Diary of a Teenage Girl is hardly up to the exalted standards of Mike Nichols' sublime 1967 coming-of-age classic The Graduate. But with its cute asides where Minnie goes tripping down the block in visual tandem with her animated twin, the film gives tacit permission to an online generation of girls eager to trade chat rooms for the adventures and perils of the streets.

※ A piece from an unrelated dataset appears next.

oxygen vacancy (V_O) close to the interface between amorphous SiO2 and amorphous InGaZnO4 (model 2), 1.2 Å into the amorphous InGaZnO4 from interface 1, total charge +2, reaction: H in the O vacancy + H on a nearby anion → the vacancy + H2; r²SCAN (remark: one path at one site in one model; the reactants have a lower arrangement; only H's modes are counted; not checked against measurements); zero-point correction to the forward barrier (with hydrogen): -0.133 eV; zero-point correction to the forward barrier (with deuterium): -0.094 eV; zero-point correction to the reverse barrier (with hydrogen): -0.027 eV; zero-point correction to the reverse barrier (with deuterium): -0.019 eV; zero-point correction to the reaction energy (with hydrogen): -0.106 eV; zero-point correction to the reaction energy (with deuterium): -0.075 eV
Si dangling bond back-bonded to three O atoms near the Si(001)/SiO2 interface, model 2, 2.6 Å into the amorphous SiO2 from interface 1, total charge 0, reaction: Si-H + H′2 → Si-H′ + HH′; r²SCAN (remark: one path at one site in one model; only H's modes are counted; the same calculation in HSE06 missed its lab check); zero-point correction to the forward barrier (with hydrogen): 0.066 eV; zero-point correction to the forward barrier (with deuterium): 0.047 eV; zero-point correction to the reverse barrier (with hydrogen): 0.042 eV; zero-point correction to the reverse barrier (with deuterium): 0.029 eV; zero-point correction to the reaction energy (with hydrogen): 0.025 eV; zero-point correction to the reaction energy (with deuterium): 0.017 eV
Si_3≡C• defect near the interface of SiO2 on the polar faces of 4H-SiC, 0.8 Å into the 4H-SiC from interface 2, the C face, (000-1), of 4H-SiC against SiO2, total charge +1, reaction: C-H + H on an anion → bare C + H2; r²SCAN (remark: one path at one site in one model; only H's modes are counted; the same calculation in HSE06 missed its lab check); zero-point correction to the forward barrier (with hydrogen): -0.203 eV; zero-point correction to the forward barrier (with deuterium): -0.143 eV; zero-point correction to the reverse barrier (with hydrogen): 0.041 eV; zero-point correction to the reverse barrier (with deuterium): 0.029 eV; zero-point correction to the reaction energy (with hydrogen): -0.243 eV; zero-point correction to the reaction energy (with deuterium): -0.172 eV
V_O near the a-Al2O3/a-In3GaZn2O8 interface, 0.6 Å into the amorphous In3GaZn2O8 from interface 2, total charge 0, reaction: the O vacancy + H2 → 2 H on its cations; r²SCAN (remark: one path at one site in one model; more than one step, with one saddle converged; the products have a lower arrangement; a lower spin state wasn't relaxed; only H's modes are counted; not checked against measurements); zero-point correction to the forward barrier (with hydrogen): -0.061 eV; zero-point correction to the forward barrier (with deuterium): -0.043 eV; zero-point correction to the reverse barrier (with hydrogen): -0.063 eV; zero-point correction to the reverse barrier (with deuterium): -0.045 eV; zero-point correction to the reaction energy (with hydrogen): 0.002 eV; zero-point correction to the reaction energy (with deuterium): 0.002 eV
a Si dangling bond (backed by three N) near the interface of Si3N4 on the polar faces of GaN, 1.0 Å into the amorphous Si3N4 from interface 2, the N face, (000-1), of GaN against Si3N4, total charge 0, reaction: Si-H → bare Si + H on a nearby anion; r²SCAN (remark: one path at one site in one model; the bonds that change differ from those named; only H's modes are counted; not checked against measurements); zero-point correction to the forward barrier (with hydrogen): -0.084 eV; zero-point correction to the forward barrier (with deuterium): -0.059 eV; zero-point correction to the reverse barrier (with hydrogen): -0.151 eV; zero-point correction to the reverse barrier (with deuterium): -0.107 eV; zero-point correction to the reaction energy (with hydrogen): 0.067 eV; zero-point correction to the reaction energy (with deuterium): 0.048 eV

Ironically, like The Graduate, Diary contains its own sly inside-production joke. In 1967, Dustin Hoffman, then just past 30, was set to sign with comedy writer/aspiring filmmaker Mel Brooks for his big-screen debut. Instead, Hoffman got the career-making call to impersonate the hero of Charles Webb's cult novel hit, the 21-year-old suburban-LA-residing Benjamin Braddock. At that moment in America's ongoing sexual revolution, the summer affair between Benjamin and his dad's partner's wife Mrs. Robinson (a luminous Anne Bancroft, the real-life wife of Mel Brooks) was thought to be edgy, provocative. In reality, the then-38-year-old Bancroft was only a life cycle older than Hoffman, cast against type. But at the time, the efforts by Bancroft's Mrs. Robinson to seduce Benjamin and thus block the boy from dating her own college-age daughter Elaine (Katharine Ross) were still quite shocking in many parts of America. It was a bond that would provide Mike Nichols with a Best Director Oscar.

Diary of a Teenage Girl's "Mrs. Robinson" moment is still capable of rocking the boat in an America with AIDS. Here, the mom Charlotte (Kristin Wiig) is having her own affair, post-Minnie's-dad, with 30-something Monroe Rutherford (a very cute Alexander Skarsgard). Feeling her oats, she gives Minnie full permission to go after those silly little bellbottom-jeans-wearing boys at her high school.

Charlotte: "I don't want to brag, but I was quite a piece when I was your age. What's wrong with you? I thought you'd be more into boys. You have that kind of power, you know. You just don't know it yet."

Diary of a Teenage Girl is not a great film, but possibly it is a mores-setting summer tent-pole for its time, with the British actress Bel Powley, already in her 20s, giving her Minnie the same delicious ride that Dustin Hoffman pulled off with his Benjamin Braddock. Not to spoil everything for you, but Diary of a Teenage Girl does have its own great plot-hook for LGBTQ moviegoers.